**Problem requirements:**
From the email thread about autorelease in tcp_recvmsg_dmabuf, list every line of code that the quoted patch removes, meaning each line with a single minus sign right after "> > ". Leave out the quote marks, the minus sign and the indentation.

We at least need the binding to know if binding->autorelease is on,
since without that we don't know whether the tokens are in the xarray or
binding->vec... but I guess we could also check if the xarray is
non-empty and infer that autorelease == true from that?

[...]

> > +                               if (binding->autorelease) {
> > +                                       err = tcp_xa_pool_refill(sk, &tcp_xa_pool,
> > +                                                                skb_shinfo(skb)->nr_frags - i);
> > +                                       if (err)
> > +                                               goto out;
> > +
> > +                                       dmabuf_cmsg.frag_token =
> > +                                               tcp_xa_pool.tokens[tcp_xa_pool.idx];
> > +                               } else {
> > +                                       token = net_iov_virtual_addr(niov) >> PAGE_SHIFT;
> > +                                       dmabuf_cmsg.frag_token = token;
> > +                               }
> > +
> 
> Consider refactoring this into a helper:
> 
> tcp_xa_pool_add(...., autorelease);
> 

Will do.

> >
> >                                 /* Will perform the exchange later */
> > -                               dmabuf_cmsg.frag_token = tcp_xa_pool.tokens[tcp_xa_pool.idx];
> >                                 dmabuf_cmsg.dmabuf_id = net_devmem_iov_binding_id(niov);
> >
> >                                 offset += copy;
> > @@ -2585,8 +2612,14 @@ static int tcp_recvmsg_dmabuf(struct sock *sk, const struct sk_buff *skb,
> >                                 if (err)
> >                                         goto out;
> >
> > -                               atomic_long_inc(&niov->pp_ref_count);
> > -                               tcp_xa_pool.netmems[tcp_xa_pool.idx++] = skb_frag_netmem(frag);
> > +                               if (sk->sk_devmem_info.autorelease) {
> > +                                       atomic_long_inc(&niov->pp_ref_count);
> > +                                       tcp_xa_pool.netmems[tcp_xa_pool.idx++] =
> > +                                               skb_frag_netmem(frag);
> > +                               } else {
> > +                                       if (atomic_inc_return(&niov->uref) == 1)
> > +                                               atomic_long_inc(&niov->pp_ref_count);
> 
> I think we have a helper that does the pp_ref_count increment with a
> nice name, so we don't have to look into the niov details in this
> function.
> 
> Consider also factoring this into a helper, maybe:
> 
> tcp_xa_pool_get_niov(...., tcp_xa_pool, autorelease);
> 

Sounds good.

> > +                               }
> >
> >                                 sent += copy;
> >
> > @@ -2596,7 +2629,9 @@ static int tcp_recvmsg_dmabuf(struct sock *sk, const struct sk_buff *skb,
> >                         start = end;
> >                 }
> >
> > -               tcp_xa_pool_commit(sk, &tcp_xa_pool);
> > +               if (sk->sk_devmem_info.autorelease)
> > +                       tcp_xa_pool_commit(sk, &tcp_xa_pool);
> > +
> 
> Consider doing the autorelease cehck inside of tcp_xa_pool_commit to
> remove the if statements from this function, maybe nicer.
> 

Sounds good.

[...]

> -- 
> Thanks,
> Mina

Thanks!

-Bobby

**Data section:**
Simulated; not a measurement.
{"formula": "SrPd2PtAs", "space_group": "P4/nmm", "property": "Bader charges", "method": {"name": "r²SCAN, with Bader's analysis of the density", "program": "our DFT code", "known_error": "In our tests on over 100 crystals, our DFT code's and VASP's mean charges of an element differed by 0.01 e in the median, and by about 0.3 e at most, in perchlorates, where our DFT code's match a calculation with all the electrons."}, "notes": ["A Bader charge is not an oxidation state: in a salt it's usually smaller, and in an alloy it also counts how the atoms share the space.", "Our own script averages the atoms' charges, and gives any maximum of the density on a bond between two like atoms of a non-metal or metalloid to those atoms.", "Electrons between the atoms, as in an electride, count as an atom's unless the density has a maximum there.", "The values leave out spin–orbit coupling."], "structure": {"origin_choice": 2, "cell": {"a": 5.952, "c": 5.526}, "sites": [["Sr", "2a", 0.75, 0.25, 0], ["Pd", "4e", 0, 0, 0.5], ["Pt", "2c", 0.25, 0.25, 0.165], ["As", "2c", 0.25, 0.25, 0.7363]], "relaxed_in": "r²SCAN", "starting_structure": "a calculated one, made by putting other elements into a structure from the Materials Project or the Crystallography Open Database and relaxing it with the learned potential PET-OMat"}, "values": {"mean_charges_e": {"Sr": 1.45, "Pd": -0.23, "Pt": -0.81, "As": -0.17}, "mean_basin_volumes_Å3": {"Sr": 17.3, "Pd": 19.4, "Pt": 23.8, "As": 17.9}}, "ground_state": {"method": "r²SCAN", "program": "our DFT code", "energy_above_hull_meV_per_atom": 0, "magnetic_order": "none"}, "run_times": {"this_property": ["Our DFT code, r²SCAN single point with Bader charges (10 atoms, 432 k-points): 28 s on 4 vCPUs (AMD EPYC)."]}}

--

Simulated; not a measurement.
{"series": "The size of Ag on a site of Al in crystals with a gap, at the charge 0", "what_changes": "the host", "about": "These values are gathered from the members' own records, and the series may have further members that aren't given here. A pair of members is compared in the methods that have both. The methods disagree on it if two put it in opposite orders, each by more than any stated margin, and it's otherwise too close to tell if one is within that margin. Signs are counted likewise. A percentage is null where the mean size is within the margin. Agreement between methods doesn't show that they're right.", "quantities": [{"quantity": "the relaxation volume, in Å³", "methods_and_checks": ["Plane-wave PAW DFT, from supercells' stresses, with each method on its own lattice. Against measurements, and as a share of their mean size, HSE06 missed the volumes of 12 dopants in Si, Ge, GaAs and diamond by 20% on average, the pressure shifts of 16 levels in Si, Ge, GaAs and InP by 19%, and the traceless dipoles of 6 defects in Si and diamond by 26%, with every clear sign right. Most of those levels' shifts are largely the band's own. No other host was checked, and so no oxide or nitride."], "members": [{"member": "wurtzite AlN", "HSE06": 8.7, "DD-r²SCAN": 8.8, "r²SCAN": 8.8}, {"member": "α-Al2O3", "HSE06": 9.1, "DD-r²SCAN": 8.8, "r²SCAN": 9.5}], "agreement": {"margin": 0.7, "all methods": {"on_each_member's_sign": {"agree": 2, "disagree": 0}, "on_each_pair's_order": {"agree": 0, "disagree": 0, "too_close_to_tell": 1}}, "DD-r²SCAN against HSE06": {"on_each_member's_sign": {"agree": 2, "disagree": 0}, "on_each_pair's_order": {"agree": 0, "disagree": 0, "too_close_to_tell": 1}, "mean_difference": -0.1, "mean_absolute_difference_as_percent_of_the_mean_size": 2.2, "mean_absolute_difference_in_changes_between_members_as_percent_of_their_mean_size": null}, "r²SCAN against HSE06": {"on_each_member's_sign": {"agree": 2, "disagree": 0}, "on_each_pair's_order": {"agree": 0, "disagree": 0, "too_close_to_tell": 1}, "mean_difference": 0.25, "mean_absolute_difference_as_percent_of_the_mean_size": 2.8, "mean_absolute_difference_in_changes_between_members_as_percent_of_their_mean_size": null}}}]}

**Result for this task:**
- `dmabuf_cmsg.frag_token = tcp_xa_pool.tokens[tcp_xa_pool.idx];`
- `atomic_long_inc(&niov->pp_ref_count);`
- `tcp_xa_pool.netmems[tcp_xa_pool.idx++] = skb_frag_netmem(frag);`
- `tcp_xa_pool_commit(sk, &tcp_xa_pool);`